History has not been kind to second-term presidents. By that point, the novelty has worn off, and the energy, the new ideas, and the sense of purpose are lost. Often wars, recessions, or scandals plague the final four years; second-term presidents become like pitchers who have lost their fastball.
Obama’s job-approval ratings in the Gallup Poll have averaged between 47 percent and 51 percent each week since mid-February. This past week, June 3-9, his approval rating was 48 percent and his disapproval rating was 45 percent. All of the other major polls except for Fox News’s show essentially no change in his standing from a couple of months ago, before renewed attention to Benghazi, the Internal Revenue Service revelations, the Associated Press phone-records flap, and the recent leaks about the National Security Agency’s electronic-surveillance system. Although it’s plausible that the sheer weight of these controversies will begin to take a toll on Obama’s popularity (and Gallup’s daily tracking poll on Wednesday showed some slippage in Obama’s approval rating), it hasn’t happened yet in any consistent way.

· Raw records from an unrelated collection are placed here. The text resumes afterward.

DFT results

1. thallium(I) astatide (space group Fm-3m), neutral vacant thallium site, 32-atom cell, Tl-rich: DFT (PBEsol) (remark: doubtful) formation energy 1.25 eV
2. HgZnS2 (space group Pna21): SevenNet-0+D3(BJ) (machine-learned potential) V/N 22.6 A^3/atom
3. arsenic(III) selenide (space group C2/m): PET-OMat-S+D3(BJ) (machine-learned potential) enthalpy of formation -0.10 eV per atom [observed: As2Se3 (P21/c): formation enthalpy -85.9 kJ/mol (at 298 K, by fluorine combustion calorimetry)]
4. CdSn4Se5 (space group I4/m), (100) surface plane, 18.6 Å film: HSE06 hybrid DFT (remark: doubtful: it includes the strain energy of another functional's geometry) E_surf 0.16 J m⁻²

Simulation summary

- gas-phase dissociative ionization e⁻ + CH3C≡CH → CH3CC⁺ (rearranged) + H + 2 e⁻, parent molecule: propyne: CCSD(T)//ωB97X-D3(BJ) 0 K thermochemical threshold energy 14.34 eV
- gas-phase DEA reaction SiHCl<sub>2</sub>Br + e⁻ → SiCl<sub>2</sub>Br + H⁻: r2SCAN-D4//ωB97X-D3(BJ) (remark: not checked against measurements) 0 K thermochemical threshold energy 2.94 eV
- gas-phase electron–SF<sub>4</sub>Br collision process yielding the SF<sub>3</sub>Br⁺ fragment ion, a neutral F atom and 2 free electrons: ωB97M-V//ωB97X-D3(BJ) (remark: not checked against measurements; a species has a lower, rearranged form; the neutral has a lower form) 0 K thermochemical threshold energy 11.06 eV
- gas-phase DEA reaction SnCl<sub>3</sub> + e⁻ → SnCl<sub>2</sub> + Cl⁻: CCSD(T)//ωB97X-D3(BJ) (remark: not checked against measurements) 0 K thermochemical threshold energy -1.76 eV
- gas-phase ion-pair formation e⁻ + n-C4H10 → nPr⁺ (rearranged) + CH3⁻ + e⁻, parent molecule: butane: B2GP-PLYP-D3(BJ)//ωB97X-D3(BJ) (remark: not checked against measurements) 0 K thermochemical threshold energy 10.89 eV
- gas-phase electron–BeBr<sub>2</sub> collision process yielding the BeBr⁺ fragment ion, a neutral Br atom and 2 free electrons: CCSD(T)//ωB97X-D3(BJ) (remark: not checked against measurements) 0 K thermochemical threshold energy 13.35 eV
- electron-impact fragmentation of MnO<sub>2</sub>F gas into the cation MnO<sub>2</sub>⁺ and the atomic anion F⁻: ωB97M-V//ωB97X-D3(BJ) (remark: not checked against measurements; the double hybrid and the other functionals disagree; a ground state's spin is unsure) 0 K thermochemical threshold energy 11.21 eV
- gas-phase electron–SiH(NCO) collision process yielding the Si(NCO)⁺ fragment ion, a neutral H atom and 2 free electrons: PBE0-D3(BJ)//ωB97X-D3(BJ) (remark: not checked against measurements) 0 K thermochemical threshold energy 9.99 eV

DFT results

| Compound | Symmetry | Case | Method | Remark | E_vac − E_F [eV] | experiment |
|---|---|---|---|---|---|---|
| PtNi3Al4 | P4/mmm | (110) surface, 6.1 Å film | DFT (PBEsol) | - | 4.85 | - |
| hexagonal Fe3Sn | P63/mmc, #194 | (0001) slab, 8.5 Å thick layer | DFT (PBE) | - | 4.52 | - |
| monoclinic ordered Si1.5Ge0.5C | Cc, #9 | (0 1 0) slab, 15.1 Å thick layer | PBE+D3(BJ) | - | 4.98 | - |
| orthorhombic HfZrTiN3 | Imm2, #44 | (0 1 0) slab, 4.4 Å thick layer | DFT (PBEsol) | - | 2.74 | - |
| orthorhombic FeNiB2 | Pmc21, #26 | (0 1 0) slab, 11.7 Å thick layer | DFT (PBE) | doubtful | 5.06 | - |
| InP | - | (001) film, about 14 Å thick, with B for the outermost In | DFT-LDA | - | 6.02 | - |
| germanium(IV) sulfide | - | Ga on the Ge site in a sheet, 25% Ga doping | PBEsol+D3(BJ) | - | 5.63 | - |
| orthorhombic TiVGe4 | F222, #22 | (1 1 0) slab, 4.3 Å thick layer | DFT (PBE) | - | 4.47 | - |
| PdPtSi2 | Pmn21 | (100) surface, 7.2 Å film | DFT (PBE) | - | 4.78 | - |
| 4H-elemental silver | P63/mmc, #194 | (0001) slab, 7.0 Å thick layer | r2SCAN+D3(BJ) | - | 4.55 | Ag (phase not stated): work function 4.5 eV (W0 in W = W0 + alpha T, extrapolated to 0 K, thermionic emission) |
| cubic calcium boride | Pm-3m, #221 | (1 1 0) slab, 5.9 Å thick layer | DFT (PBE) | doubtful | 5.06 | CaB6 (Pm-3m): work function 2.86 eV (Richardson constant 2.6 A/cm2K2) |
| cubic diruthenium phosphide | Fm-3m, #225 | (1 1 1) slab, 6.3 Å thick layer | DFT-LDA | - | 4.95 | - |
| ordered MoSe1.75S0.25 | - | neutral vacancy on the Mo sublattice (next to 6 Se) in a sheet, 36 atoms per supercell | DFT (PBE) | doubtful | 4.86 | - |
| YPdGe | F-43m | (110) surface, 11.4 Å film | DFT (PBE) | - | 3.45 | - |
| YRu2Si2 | I4/mmm | (100) surface, 8.3 Å film | DFT (PBEsol) | - | 4.49 | - |
| hcp Pb | P63/mmc | (10-10) surface, 9.0 Å film | rev-vdW-DF2 | - | 4.05 | Pb (A1 (fcc), Fm-3m): work function 4.02 eV (thermionic emission) |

Simulation summary

formula	symmetry	case	measured	functional	remark	calculated band gap [eV]
LaYBi2	R-3m, #166	-	-	HSE06	-	0.00
WO3	Pbcm, #57	-1.5% uniaxial strain along [100]	unstrained WO3 (P21/c): band gap 2.7 eV	HISS+SOC	-	3.24
BiFeB2O6	R-3, #148	-	-	r2SCAN+rVV10	not the ground state	1.33
MgCdSi2As4	I-4, #82	+2.4% uniaxial strain along [110], other dimensions held	-	rev-vdW-DF2	-	0.90
InGa4AlSb6	P3m1	-1.5% uniaxial strain along [11-20]	-	HSE06	-	0.45
TiMo2	Cmmm, #65	-	-	WC	-	0.00
AuCN	R3m	-	-	QSGW	-	6.52
Ba2SrZnS4	Cmmm	-	-	evGW0@r2SCAN	-	2.72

| Formula | Case | Method | Remark | Result |
|---|---|---|---|---|
| a-In–Ga–Zn–O with cation ratio In:Ga:Zn = 2:1:3 | O atom (neighbours Ga at 1.84 Å (which has 4 O), Zn at 1.95 Å (4 O), In at 2.19 Å (6 O); 3.5 Å from the defect) at an O vacancy holding one H (charge -1; as H on metal; the missing O was bonded to 1 In, 1 Ga and 2 Zn; nearest metals In at 1.9 Å, Ga at 1.9 Å, Zn at 2.4 Å, Zn at 2.4 Å and Zn at 3.4 Å) | r²SCAN ΔSCF | not checked against measurements; a learned potential made the glass; it may ionize in a larger cell; metals trap two of the electrons, and in HSE06 such forms are almost never as stable as charge +1; without the cell's charged background, about 0.2 eV higher per unit of positive charge | core-level O 1s binding-energy shift (relative to its element's mean in the defect-free film) -0.11 eV |
| dissociative attachment process e + GeBrI2 → I + GeBrI⁻ in the gas phase | - | CCSD(T)//ωB97X-D3(BJ) | not checked against measurements | thermochemical threshold energy at 0 K -0.87 eV |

gaseous bis(cyclopentadienyl)magnesium (MgCp2), Mg atom (bonded to 10 C), gas phase, single molecule
functional: r2SCAN+rVV10
d(Mg–C): 2.32 Å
Calculated properties

r²SCAN run on Mg4O [R-3m, #166], (0001) face finished: surface energy per unit area = 0.67 J m⁻²
r²SCAN run on KSrPb2Hf2TiTaS12 [Pm] finished: mean atomic volume = 23.1 Å³ per atom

How any White House can garner policy momentum when surrounded by constant disclosures, investigations, and saturation media coverage is a real question. When an administration is in that situation, the president has a hard time getting credit for accomplishments in other areas that normally would benefit him and his party politically.
Two things are undoubtedly true for White House occupants. First, if big things like the economy are doing well, a president will get at least some of the credit. Conversely, if things are going badly, the president will get a great deal, if not all, of the blame. It may or may not be fair, but that’s life, at least in politics.
Second, midterm elections tend to be a referendum on the White House incumbent. If a president is popular, his party benefits. If a president is unpopular, voters often send a message of displeasure by supporting candidates from the opposition party. Voters are generally more likely to punish than reward, and that’s the way it has always been.
Right now, the public is increasingly optimistic about the state of the economy, after having gone through what my friend, economist Sid Jones, calls “the longest, deepest, and most diffused” economic downturn since the Great Depression. Both the Conference Board’s consumer-confidence measurement and the University of Michigan’s national Index of Consumer Sentiment are at their highest levels in five or six years. In recent months, the National Federation of Independent Business’s small-business optimism index, a survey of small-business people across the country, has been soaring. The economy appears to be experiencing a hiccup in the second quarter of this year, with growth expected to slow down from 2.4 percent last quarter to 1.8 percent during the current quarter. But, according to this month’s Blue Chip Economic Indicators survey of 54 top economists, the experts expect growth to go up to 2.3 percent in the third quarter and 2.6 percent in the fourth quarter, followed by 2.7 percent and 2.8 percent in the first and second quarters of next year, respectively, and 2.9 percent in each of the last two quarters of 2014. This is not a spectacular rate of growth, but it is respectable, and it suggests that the economy will be gradually pulling itself out of its half-decade slump.
At the same time, the Congressional Budget Office is projecting that the federal deficit will shrink to $642 billion in fiscal 2013, the lowest level since 2008, thanks to economic growth, tax hikes implemented over the past year, sequestration, and some onetime events related to Fannie Mae and Freddie Mac. CBO is also predicting that the deficit will be about 4 percent of gross domestic product this year, down from 10.1 percent of GDP in 2009. The agency’s baseline projections go on to estimate that the deficit will fall to 2.1 percent of GDP by 2015, lower than the 3.2 percent average over the last 40 years—lower even than the 2.4 percent average in the 40 years leading up to the 2008 recession.
All of these things are good news, and are certainly contrary to the warnings by congressional Republicans that tax hikes would ruin the economy and the warnings by Obama and other Democrats that budget sequestration would do the same. Obviously, both sides missed the mark and underestimated the effect of economic growth and recovery muscling through potentially adverse events like tax hikes or a sharp cutback in government spending. However, if the administration is bogged down in controversy, voters won’t be handing the president or anyone else any laurels for the economic recovery. That’s what Obama, his administration, and congressional Democrats facing voters next year ought to worry about.